Superconductivity in rhombohedral trilayer graphene

2021 
Accessing superconductivity via the electric field-effect in a clean, two-dimensional device is a central goal of nanoelectronics. Recently, superconductivity has been realized in graphene moire heterostructures1–4, however, many of these structures are not mechanically stable, and experiments show signatures of strong disorder. Here we report the observation of superconductivity—manifesting as low- or vanishing resistivity at sub-kelvin temperatures—in crystalline rhombohedral trilayer graphene5,6, a structurally metastable carbon allotrope.
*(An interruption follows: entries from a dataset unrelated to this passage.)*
DFT results

## the reaction Ru(PhEt)(chd)* → Ru(cyclo[CH2CHCHCHCHCH])(PhEt)* + H* on Ru(0001), PhEt: ethylbenzene, chd: 1,3-cyclohexadiene
harmonic transition-state theory on optB88-vdW//rev-vdW-DF2 results
remark: the same calculation in rev-vdW-DF2 missed its lab check on barriers
log10 of the forward rate constant in s⁻¹ (200 °C): 3.2
log10 of the forward rate constant in s⁻¹ (300 °C): 5.0
log10 of the forward rate constant in s⁻¹ (400 °C): 6.3
log10 of the backward rate constant in s⁻¹ (300 °C, per site at unit coverages): -13.5
log10 of the reaction probability per collision from the gas (300 °C): 0.0

## dissociation of adsorbed CH3NCH2 into adsorbed CH3NCH and H on Mo(110)
harmonic transition-state theory on RPBE//rev-vdW-DF2 results
log10 of the forward rate constant in s⁻¹ (200 °C): 10.4
log10 of the forward rate constant in s⁻¹ (300 °C): 10.9
log10 of the forward rate constant in s⁻¹ (400 °C): 11.3
log10 of the backward rate constant in s⁻¹ (300 °C, per site at unit coverages): 4.7
log10 of the reaction probability per collision from the gas (300 °C): 0.0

Computed values

- gaseous ZrCl(NH2), name: amidochlorozirconium: ωB97M-V//ωB97X-D3(BJ) Zr 5s component of the MO hosting the attached electron after geometry relaxation of the anion 65 %, Zr 4d component of the MO hosting the attached electron after geometry relaxation of the anion 26 %, weight of the relaxed anion's excess-electron orbital outside the span of the occupied free-atom shells 8 %, r_rms (added-electron orbital, anion at its optimized geometry) 2.5 Å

According to r²SCAN, Ti2Mn2Rh2GaAl (P-4m2) (remark: doubtful) has an a of 4.263 Å and a c of 5.942 Å.
At the GGA-PBEsol level, monoclinic CuBaSbTe₃ (P2₁/m, No. 11) shows an a of 9.374 Å, a b lattice parameter of 4.350 Å, a c of 9.531 Å, a mass density of 6.200 g/cm3, a mean distance to the closest neighbouring atom of 2.893 Å and a lattice angle β of the conventional cell of 103.5 deg.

DFT results

formula  symmetry  theory  theoretical Vickers hardness (H<sub>v</sub>, empirical model) [GPa]  v<sub>L</sub> (polycrystal) [km s⁻¹]  speed of sound (shear waves, polycrystal) [km s⁻¹]  elastic Debye temperature θ<sub>D</sub> [K]
InGaAlBSb4  Pm  DFT (PBEsol)  4.492  4.191  2.344  258.3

Calculated properties

Compound	Case	Theory	Remark	Result
clean Si0.25Ge0.75(001)-2×1, strained to the lattice of Si (−3.0%)	reaction SiH3CH3(g) → SiH2CH3* + H* (dissociative adsorption) at the two atoms of one dimer (bare Si and bare Si), 2.36 nm² cell	HSE06-D3(BJ)//r2SCAN+rVV10	r2SCAN+rVV10 missed its lab check on barriers; one random arrangement of the alloy	surface reaction barrier from the adsorbed reactant, E_act 0.35 eV; saddle-point energy relative to the separated reactants -0.28 eV; E_a,rev 2.05 eV; ΔE‡_overall, largest rise from any state to a subsequent one 0.35 eV
W(NtBu)2(NMe2)2 adsorbed on hydroxylated monoclinic HfO2(-111), with 2.3 terminal OH and 2.3 bridging OH per nm²	molecular adsorbate, areal density 0.57 nm⁻²	r2SCAN+rVV10	at best metastable, as a reacted form is lower in r2SCAN+rVV10	length of the shortest adsorbate-to-surface N-Hf bond 2.31 angstrom; length of the shortest adsorbate-to-surface W-O bond 2.18 angstrom; minimum H-bond length, surface O-H···N (H···acceptor distance) 2.07 angstrom; largest change in W-N bond length on adsorption 0.205 angstrom; largest change in C-N bond length on adsorption 0.029 angstrom; largest change in C-H bond length on adsorption -0.017 angstrom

Superconductivity occurs in two distinct gate-tuned regions (SC1 and SC2), and is deep in the clean limit defined by the ratio of mean free path and superconducting coherence length. Mapping of the normal state Fermi surfaces by quantum oscillations reveals that both superconductors emerge from an annular Fermi sea, and are proximal carrier density to an isospin symmetry-breaking transition where the Fermi surface degeneracy changes7. Whereas SC1 emerges from a paramagnetic normal state, SC2 emerges from a spin-polarized, valley-unpolarized half-metal1 and violates the Pauli limit for in-plane magnetic fields by at least one order of magnitude8,9. We discuss our results in light of several mechanisms including conventional phonon-mediated pairing10,11, pairing due to fluctuations of the proximal isospin order12, and intrinsic instabilities of the annular Fermi liquid13,14. Our observation of superconductivity in a clean and structurally simple two-dimensional metal provides a model system to test competing theoretical models of superconductivity without the complication of modeling disorder, while enabling new classes of field-effect controlled electronic devices based on correlated electron phenomena and ballistic electron transport.